## What this task involves
Answer these questions from the text below about the Moira Anderson case.
(a) On what date was Moira sent out on a message by her grandmother?
(b) What reason did the Crown Office give for making the information public?
(c) What is the title of the book Sandra Brown wrote in 2006?

Friday, February 7, 2014

Moira Anderson; Too little, too late.

Moira Anderson was 11 years old when she was sent out on a message by her grandmother on the 23rd February 1957. 
She disappeared.
Without trace. 


                                                                       Moira

It is every parents living nightmare and the disappearance of Moira has sunk deep into the Scottish psyche. If it could happen to her, it could happen to anybody.
Last week, in a legal precedent, the Crown Office named the man they would indict if he was still alive. Which is not the same as being guilty as the man in question has not, and never can be tried and therefore cannot be "found guilty".
But it has brought some closure to the situation. The quote from the Crown Office stated “there is sufficient credible and reliable evidence to indict him and there would be a reasonable prospect of conviction had he still been alive.” The Crown Office said it took the "unprecedented" step of making the information public due to the high level of interest in the case.
                                     
The man in question is Alexander Gartshore.
The woman who has relentlessly driven the campaign to have him named as Moira’s killer, is Gartshore's own daughter Sandra Brown. The fight for justice has lasted 57 years.
All those years ago Moira got on a bus driven by Gartshore and disappeared. A missing person enquiry was launched but had no real leads at that time.
In 1992/3 Gartshore admitted that Moira did get on his bus and got off at the same time he did but he admitted nothing more apart from the fact he was probably the last person to see her alive. He was arrested in that year but never charged. He was later convicted of raping another 12 year old girl and was jailed for that offence.
In 1999, a friend of Gartshore and a fellow child sex offender called James Gallogley claimed that Garstshore and another man abused Moira but insisted her death was unintentional.  In 2005 Gallogley indicated that he knew where the burial site was. The site was searched but no remains found.
                                        
In 2006 Gartshore died without ever appearing in court over the death of Moira, he was 85 years of age. He died without admitting any involvement in Moira’s death. He took any secrets he had to his grave.

His daughter is an inspiring lady. She has accused her father of killing Moira and has campaigned endlessly to have him convicted or named as her killer. She set up the Moira Anderson Foundation for the victims of child sexual abuse and is a vocal and committed campaigner against child sexual abuse. In 2006 Sandra wrote a book, Where There Is Evil, where she outlines her theory that her father was responsible for what happened to Moira.

## Given entries
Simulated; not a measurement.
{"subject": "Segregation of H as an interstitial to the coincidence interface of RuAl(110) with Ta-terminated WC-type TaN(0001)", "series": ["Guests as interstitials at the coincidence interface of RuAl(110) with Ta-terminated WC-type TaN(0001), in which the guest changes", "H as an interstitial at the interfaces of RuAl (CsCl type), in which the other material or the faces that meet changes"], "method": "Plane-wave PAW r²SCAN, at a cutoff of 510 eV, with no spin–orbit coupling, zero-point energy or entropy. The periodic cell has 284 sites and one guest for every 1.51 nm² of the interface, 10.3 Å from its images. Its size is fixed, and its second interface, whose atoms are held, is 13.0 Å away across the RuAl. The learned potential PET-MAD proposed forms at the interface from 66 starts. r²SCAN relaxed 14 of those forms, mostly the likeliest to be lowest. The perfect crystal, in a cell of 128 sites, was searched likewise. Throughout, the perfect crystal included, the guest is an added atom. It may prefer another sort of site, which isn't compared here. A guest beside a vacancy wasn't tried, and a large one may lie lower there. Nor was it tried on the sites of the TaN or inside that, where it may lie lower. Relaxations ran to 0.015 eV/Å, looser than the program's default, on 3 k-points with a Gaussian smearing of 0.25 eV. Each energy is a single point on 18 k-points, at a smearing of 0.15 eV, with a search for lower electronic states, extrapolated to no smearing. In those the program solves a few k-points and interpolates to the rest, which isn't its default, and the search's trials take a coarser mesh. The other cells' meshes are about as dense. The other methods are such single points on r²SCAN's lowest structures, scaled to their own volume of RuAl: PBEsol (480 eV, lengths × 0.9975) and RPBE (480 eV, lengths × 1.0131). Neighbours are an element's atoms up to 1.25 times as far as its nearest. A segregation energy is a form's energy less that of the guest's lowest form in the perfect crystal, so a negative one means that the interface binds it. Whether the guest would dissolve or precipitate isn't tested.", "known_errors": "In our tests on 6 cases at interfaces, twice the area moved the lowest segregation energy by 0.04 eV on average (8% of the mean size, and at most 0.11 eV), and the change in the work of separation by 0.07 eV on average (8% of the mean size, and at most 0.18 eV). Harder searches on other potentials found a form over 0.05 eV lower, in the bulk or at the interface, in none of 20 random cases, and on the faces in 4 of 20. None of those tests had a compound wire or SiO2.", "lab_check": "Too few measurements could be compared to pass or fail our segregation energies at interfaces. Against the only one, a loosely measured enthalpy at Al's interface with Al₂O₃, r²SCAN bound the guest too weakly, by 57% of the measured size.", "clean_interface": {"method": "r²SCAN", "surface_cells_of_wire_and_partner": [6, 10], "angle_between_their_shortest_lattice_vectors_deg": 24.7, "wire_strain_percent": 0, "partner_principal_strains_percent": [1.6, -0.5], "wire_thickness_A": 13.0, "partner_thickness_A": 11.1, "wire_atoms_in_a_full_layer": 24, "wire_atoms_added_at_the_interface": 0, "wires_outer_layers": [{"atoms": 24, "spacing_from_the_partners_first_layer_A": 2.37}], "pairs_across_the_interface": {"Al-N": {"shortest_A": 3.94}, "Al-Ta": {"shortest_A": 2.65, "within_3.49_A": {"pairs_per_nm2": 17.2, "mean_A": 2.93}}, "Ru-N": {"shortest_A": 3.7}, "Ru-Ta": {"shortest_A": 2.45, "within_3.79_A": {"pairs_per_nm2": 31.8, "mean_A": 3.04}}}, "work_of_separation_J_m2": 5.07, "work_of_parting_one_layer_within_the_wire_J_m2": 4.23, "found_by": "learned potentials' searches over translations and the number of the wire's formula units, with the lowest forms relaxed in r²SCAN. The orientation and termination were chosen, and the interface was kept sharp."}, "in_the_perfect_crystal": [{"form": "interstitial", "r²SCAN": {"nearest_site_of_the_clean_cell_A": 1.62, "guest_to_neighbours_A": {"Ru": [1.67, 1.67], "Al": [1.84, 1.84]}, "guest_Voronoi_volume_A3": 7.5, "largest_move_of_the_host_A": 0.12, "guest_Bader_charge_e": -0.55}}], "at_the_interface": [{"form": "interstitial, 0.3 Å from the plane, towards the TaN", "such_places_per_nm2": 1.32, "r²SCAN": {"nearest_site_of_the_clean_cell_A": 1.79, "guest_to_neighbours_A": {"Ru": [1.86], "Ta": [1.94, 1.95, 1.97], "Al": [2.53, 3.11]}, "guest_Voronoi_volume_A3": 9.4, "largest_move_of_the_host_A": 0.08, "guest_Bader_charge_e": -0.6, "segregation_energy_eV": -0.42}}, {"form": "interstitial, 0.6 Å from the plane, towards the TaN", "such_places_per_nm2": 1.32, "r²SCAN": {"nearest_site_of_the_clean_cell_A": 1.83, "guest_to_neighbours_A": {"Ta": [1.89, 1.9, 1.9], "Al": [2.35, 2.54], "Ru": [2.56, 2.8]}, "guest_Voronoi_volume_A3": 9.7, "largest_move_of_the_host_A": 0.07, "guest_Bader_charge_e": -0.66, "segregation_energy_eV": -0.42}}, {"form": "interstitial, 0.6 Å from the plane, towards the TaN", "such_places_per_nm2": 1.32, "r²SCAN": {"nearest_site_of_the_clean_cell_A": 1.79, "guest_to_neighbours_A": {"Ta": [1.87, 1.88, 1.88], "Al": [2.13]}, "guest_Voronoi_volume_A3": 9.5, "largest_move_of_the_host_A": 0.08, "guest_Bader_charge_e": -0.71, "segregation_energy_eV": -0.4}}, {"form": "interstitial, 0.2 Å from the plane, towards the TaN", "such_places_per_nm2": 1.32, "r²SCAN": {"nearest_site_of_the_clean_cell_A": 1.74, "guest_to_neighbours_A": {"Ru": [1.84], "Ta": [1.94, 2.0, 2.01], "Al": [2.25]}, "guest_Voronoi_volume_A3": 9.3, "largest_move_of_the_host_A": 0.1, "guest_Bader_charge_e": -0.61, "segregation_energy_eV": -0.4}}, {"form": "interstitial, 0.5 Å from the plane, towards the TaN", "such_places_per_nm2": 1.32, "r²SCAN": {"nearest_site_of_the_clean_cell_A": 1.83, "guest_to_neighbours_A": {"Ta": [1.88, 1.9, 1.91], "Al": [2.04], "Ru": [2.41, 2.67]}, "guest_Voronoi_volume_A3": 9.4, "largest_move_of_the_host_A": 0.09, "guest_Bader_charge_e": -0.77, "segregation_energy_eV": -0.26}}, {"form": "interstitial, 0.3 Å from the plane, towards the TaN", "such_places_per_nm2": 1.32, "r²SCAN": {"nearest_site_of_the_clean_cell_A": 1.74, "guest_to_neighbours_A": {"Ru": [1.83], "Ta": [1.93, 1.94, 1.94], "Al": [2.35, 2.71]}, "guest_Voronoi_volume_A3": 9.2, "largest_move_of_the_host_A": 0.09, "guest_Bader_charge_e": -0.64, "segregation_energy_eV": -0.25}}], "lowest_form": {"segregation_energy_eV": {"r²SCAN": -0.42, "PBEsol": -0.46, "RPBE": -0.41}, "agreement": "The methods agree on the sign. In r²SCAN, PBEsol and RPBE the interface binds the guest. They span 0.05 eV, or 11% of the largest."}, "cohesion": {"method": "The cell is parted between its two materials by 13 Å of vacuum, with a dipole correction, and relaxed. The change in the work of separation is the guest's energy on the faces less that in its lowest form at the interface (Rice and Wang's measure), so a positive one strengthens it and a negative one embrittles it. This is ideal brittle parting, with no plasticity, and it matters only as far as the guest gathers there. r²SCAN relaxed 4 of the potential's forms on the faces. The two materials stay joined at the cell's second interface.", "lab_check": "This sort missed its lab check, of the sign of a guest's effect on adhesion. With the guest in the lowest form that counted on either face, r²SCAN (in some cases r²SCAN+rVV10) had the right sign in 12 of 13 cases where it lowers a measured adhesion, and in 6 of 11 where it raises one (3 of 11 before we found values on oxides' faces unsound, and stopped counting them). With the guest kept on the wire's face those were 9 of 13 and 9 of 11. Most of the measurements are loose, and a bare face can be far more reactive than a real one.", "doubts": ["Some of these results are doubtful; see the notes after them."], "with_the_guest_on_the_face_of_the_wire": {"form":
* * *
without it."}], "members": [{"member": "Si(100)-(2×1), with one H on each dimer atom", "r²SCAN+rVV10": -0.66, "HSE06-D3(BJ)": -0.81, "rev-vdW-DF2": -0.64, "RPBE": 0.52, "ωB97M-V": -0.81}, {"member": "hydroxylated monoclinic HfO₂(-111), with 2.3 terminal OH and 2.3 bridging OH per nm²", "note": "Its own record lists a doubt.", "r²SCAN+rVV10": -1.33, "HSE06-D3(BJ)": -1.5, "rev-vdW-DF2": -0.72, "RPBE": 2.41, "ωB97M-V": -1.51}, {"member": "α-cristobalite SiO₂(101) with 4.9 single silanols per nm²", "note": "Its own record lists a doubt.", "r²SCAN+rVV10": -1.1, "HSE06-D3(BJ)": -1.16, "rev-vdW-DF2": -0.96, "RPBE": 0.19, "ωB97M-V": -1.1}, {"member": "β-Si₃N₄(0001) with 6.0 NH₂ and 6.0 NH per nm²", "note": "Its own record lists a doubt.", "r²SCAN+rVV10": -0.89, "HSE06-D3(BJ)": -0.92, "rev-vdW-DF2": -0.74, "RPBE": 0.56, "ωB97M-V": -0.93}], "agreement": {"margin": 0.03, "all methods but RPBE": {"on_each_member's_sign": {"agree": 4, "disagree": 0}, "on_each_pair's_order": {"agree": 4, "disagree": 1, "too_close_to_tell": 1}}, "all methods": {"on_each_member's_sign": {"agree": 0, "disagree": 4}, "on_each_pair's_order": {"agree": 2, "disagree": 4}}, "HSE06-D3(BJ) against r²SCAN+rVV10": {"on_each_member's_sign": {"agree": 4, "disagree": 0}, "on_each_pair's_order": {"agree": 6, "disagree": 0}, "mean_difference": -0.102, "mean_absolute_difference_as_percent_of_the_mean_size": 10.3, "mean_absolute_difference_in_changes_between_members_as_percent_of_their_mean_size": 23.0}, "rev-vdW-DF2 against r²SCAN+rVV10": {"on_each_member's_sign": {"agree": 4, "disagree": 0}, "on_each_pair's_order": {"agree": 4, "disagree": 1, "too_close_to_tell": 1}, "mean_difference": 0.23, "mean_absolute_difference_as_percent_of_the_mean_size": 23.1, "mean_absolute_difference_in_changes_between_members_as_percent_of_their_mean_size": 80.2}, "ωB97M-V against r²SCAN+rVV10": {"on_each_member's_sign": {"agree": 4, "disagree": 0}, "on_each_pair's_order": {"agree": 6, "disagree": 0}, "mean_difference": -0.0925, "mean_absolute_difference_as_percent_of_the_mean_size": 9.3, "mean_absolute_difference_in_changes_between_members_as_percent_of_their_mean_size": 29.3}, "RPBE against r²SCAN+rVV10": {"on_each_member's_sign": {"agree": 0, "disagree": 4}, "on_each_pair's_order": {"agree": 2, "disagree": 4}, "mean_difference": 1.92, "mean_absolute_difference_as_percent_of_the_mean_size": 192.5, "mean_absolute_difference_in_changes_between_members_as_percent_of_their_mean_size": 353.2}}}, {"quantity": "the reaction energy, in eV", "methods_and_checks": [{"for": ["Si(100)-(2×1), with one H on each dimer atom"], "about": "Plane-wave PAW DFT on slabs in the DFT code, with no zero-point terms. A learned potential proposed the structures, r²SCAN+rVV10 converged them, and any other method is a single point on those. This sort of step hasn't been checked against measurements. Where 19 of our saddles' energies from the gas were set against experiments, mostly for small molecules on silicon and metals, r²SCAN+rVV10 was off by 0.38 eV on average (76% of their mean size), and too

## Answer to this task
(a) She was sent out on 23rd February 1957.
(b) It cited the high level of interest in the case.
(c) The book is titled Where There Is Evil.